BAGHDAD, Feb 19, 2008 (AFP) - Iraqi police said 15 people were killed on Tuesday when a series of rockets primed for attack in a southeast Baghdad neighbourhood exploded as security forces members were trying to defuse them.
At least 27 people were wounded in the powerful nighttime blasts in Al-Obeidi neighbourhood, a senior police officer said, declining to be named.
"Police found a truck that was being used as launching pad by insurgents for a rocket attack on a nearby US military base," the officer told AFP.
"Some of the rockets had been fired. As they were trying to defuse the others, there was a mishandling and they blew up."
Security officials had earlier said the truck had exploded when the security forces were inspecting it after insurgents firing the rockets fled.
The US military said two of its outposts in the area were hit by "indirect" fire within five minutes of each other, wounding a total of four soldiers.

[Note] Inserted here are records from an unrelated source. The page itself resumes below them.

Task: estimate the DFT (PBEsol) result for the (11-20) surface of CoAg (P3m1) (6.7 Å film).
Answer: workfunction 4.4 eV

Task: estimate the DFT (PBEsol) result for manganese substituting for cobalt (Mn_Co) (5-fold site) in orthorhombic La2RhCo3As4 (No. 21) (substituted fraction x = 1/9).
Answer: DOS within ~0.4 eV of EF 0.684 states/eV per atom, spin polarisation near the Fermi level -4.81 %, net spin magnetisation per cell 4.297 Bohr magnetons and maximum local spin moment 1.790 Bohr magnetons

Task: estimate the HSE06 hybrid DFT result for a neutral La vacancy (12-fold site) in LaAuAl (Imm2) (24-atom cell).
Answer: DOS within ~0.4 eV of EF 0.492 states/eV per atom

Q: What does r2SCAN meta-GGA give for tetragonal FeRhAl2 (No. 123)?
A: The formation energy is -0.7 eV/atom.

Task: estimate the HSE06 hybrid DFT result for the orthorhombic Ca2Pt2Sn (100) surface (No. 71) (6.7 Å thick film) (remark: doubtful).
Answer: DOS within ~0.2 eV of EF 0.479 states/eV per atom

Task: estimate the r2SCAN meta-GGA result for the tetragonal TaPd2 (001) surface (No. 139) (16.7 Å thick film).
Answer: DOS within ~0.2 eV of EF 0.549 states/eV per atom

Q: What does r2SCAN meta-GGA give for Au substituting for Cu in Y3Cu (P4/mmm) (25% Au)?
A: The DOS within ~0.4 eV of EF is 1.281 states/eV per atom.

Task: estimate the MACE-MPA-0 (machine-learned potential) result for monoclinic Zr2Ti2Te3Se4S (No. 6) (remark: doubtful: it includes the strain energy of another functional's geometry).
Answer: formation energy -1.1 eV/atom

Task: estimate the HSE06 hybrid DFT result for zinc substituting for cadmium (Zn_Cd) in rhombohedral MgCdHg2Te4 (No. 160) (substituted fraction x = 1/4).
Answer: calculated largest Eg near the Fermi energy 0.736 eV and calculated E_gap (HOMO-LUMO) 0.736 eV

Task: estimate the DFT (PBEsol) result for a neutral missing indium atom (v_In) (site 1 of 5) in tetragonal Ba2AgIn7 (No. 115) (30 atoms/cell).
Answer: DOS within ~0.4 eV of EF 0.432 states/eV per atom

Q: What does HSE06 hybrid DFT give for tetragonal Cd2SeTe (No. 129)?
A: The DOS within ~0.2 eV of EF is 0.129 states/eV per atom.

Task: estimate the r²SCAN+rVV10 result for orthorhombic CoPTe (No. 61).
Answer: electron band mass 1.23 m_e

Task: estimate the DFT-LDA result for the tetragonal Hg2SiTe4 (101) surface (No. 121) (16.7 Å thick film).
Answer: EA 4.6 eV

Q: What does r²SCAN+SOC give for silver substituting for magnesium (Ag_Mg) (10-fold site) in monoclinic BaMg9Al3 (No. 12) (substituted fraction x = 1/36) (remark: doubtful: it includes the strain energy of another functional's geometry)?
A: The substitutional energy is -0.5 eV.

Task: estimate the r2SCAN meta-GGA result for tetragonal BaAl2Si2 (No. 139) (remark: doubtful: it includes the strain energy of another functional's geometry).
Answer: formation energy -0.3 eV/atom

Task: estimate the PBEsol+D3 result for Sb substituting for Te in a sheet of Li2TeI6 (1 in 7).
Answer: EA 6.0 eV

Task: estimate the r2SCAN meta-GGA result for orthorhombic MgZn4S4Se (No. 44).
Answer: formation energy -1.1 eV/atom

Q: What does EAM (force field) give for Co3PdNi2 (P3m1)?
A: The c44 is 57.48 GPa, the Hill-averaged Poisson ratio is 0.337, the polycrystalline P-wave velocity is 5.261 km s⁻¹, the transverse acoustic velocity vT in polycrystalline form is 2.609 km s⁻¹ and the ΘD (elastic) is 382.5 K.

Task: estimate the HSE06 hybrid DFT result for monoclinic Sc3Au2Al4 (No. 12).
Answer: calculated bandgap 0.0 eV

As measured, Fe (Fm-3m) has an ordered moment of 0.7 μB (fcc, for Fe, metastable fcc phase).
Task: estimate the WC result for fcc Fe (Fm-3m).
Answer: DOS within ~0.4 eV of EF 1.383 states/eV per atom, spin polarisation near the Fermi level -40.31 % and maximum local spin moment 2.612 Bohr magnetons

Task: estimate the v2-sregTM result for hexagonal Hf3B2Bi (No. 194) (remark: doubtful).
Answer: DOS within ~0.4 eV of EF 0.405 states/eV per atom

Task: estimate the SOGGA result for a sheet of CuSO4.
Answer: ionisation energy 7.0 eV

Q: What does r2SCAN meta-GGA give for the (11-20) surface of YHf2N3 (P-3m1) (8.1 Å film)?
A: The DOS within ~0.2 eV of EF is 0.299 states/eV per atom.

Q: What does HSE06+D3(BJ) give for an isolated sheet of monoclinic HfPtSe2Te2 (No. 8) (1-layer-thick film)?
A: The calculated min. direct gap is 1.175 eV.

The military uses the term "indirect fire" for rocket and mortar attacks.
"In the first attack, we had one coalition soldier wounded," said US military spokesman Major Brad Leighton, adding that the outposts were near to each other."
"In the second attack, we had three coalition soldiers wounded," he said.
The rocket attacks are the second in two days against US military bases.
On Monday, a barrage of Katyusha rockets fired at Baghdad's international airport and the adjoining Camp Victory military base killed five Iraqis and injured two US soldiers.
Mortar and rocket attacks are usually blamed by the US military on Iranian-backed Shiite militias it terms "special groups."
US military spokesman Real Admiral Gregory Smith told reporters on Sunday that "special groups" were increasingly using stocks from hidden caches to target US and Iraqi forces.
"What we're seeing is an increase in the use of weapons by Iranian-backed special groups," he said.
The military uses the term special groups to describe what it says are "rogue elements" in the Mahdi Army militia of radical Shiite cleric Moqtada al-Sadr who are ignoring his ceasefire order given almost six months ago and which expires at the end of February.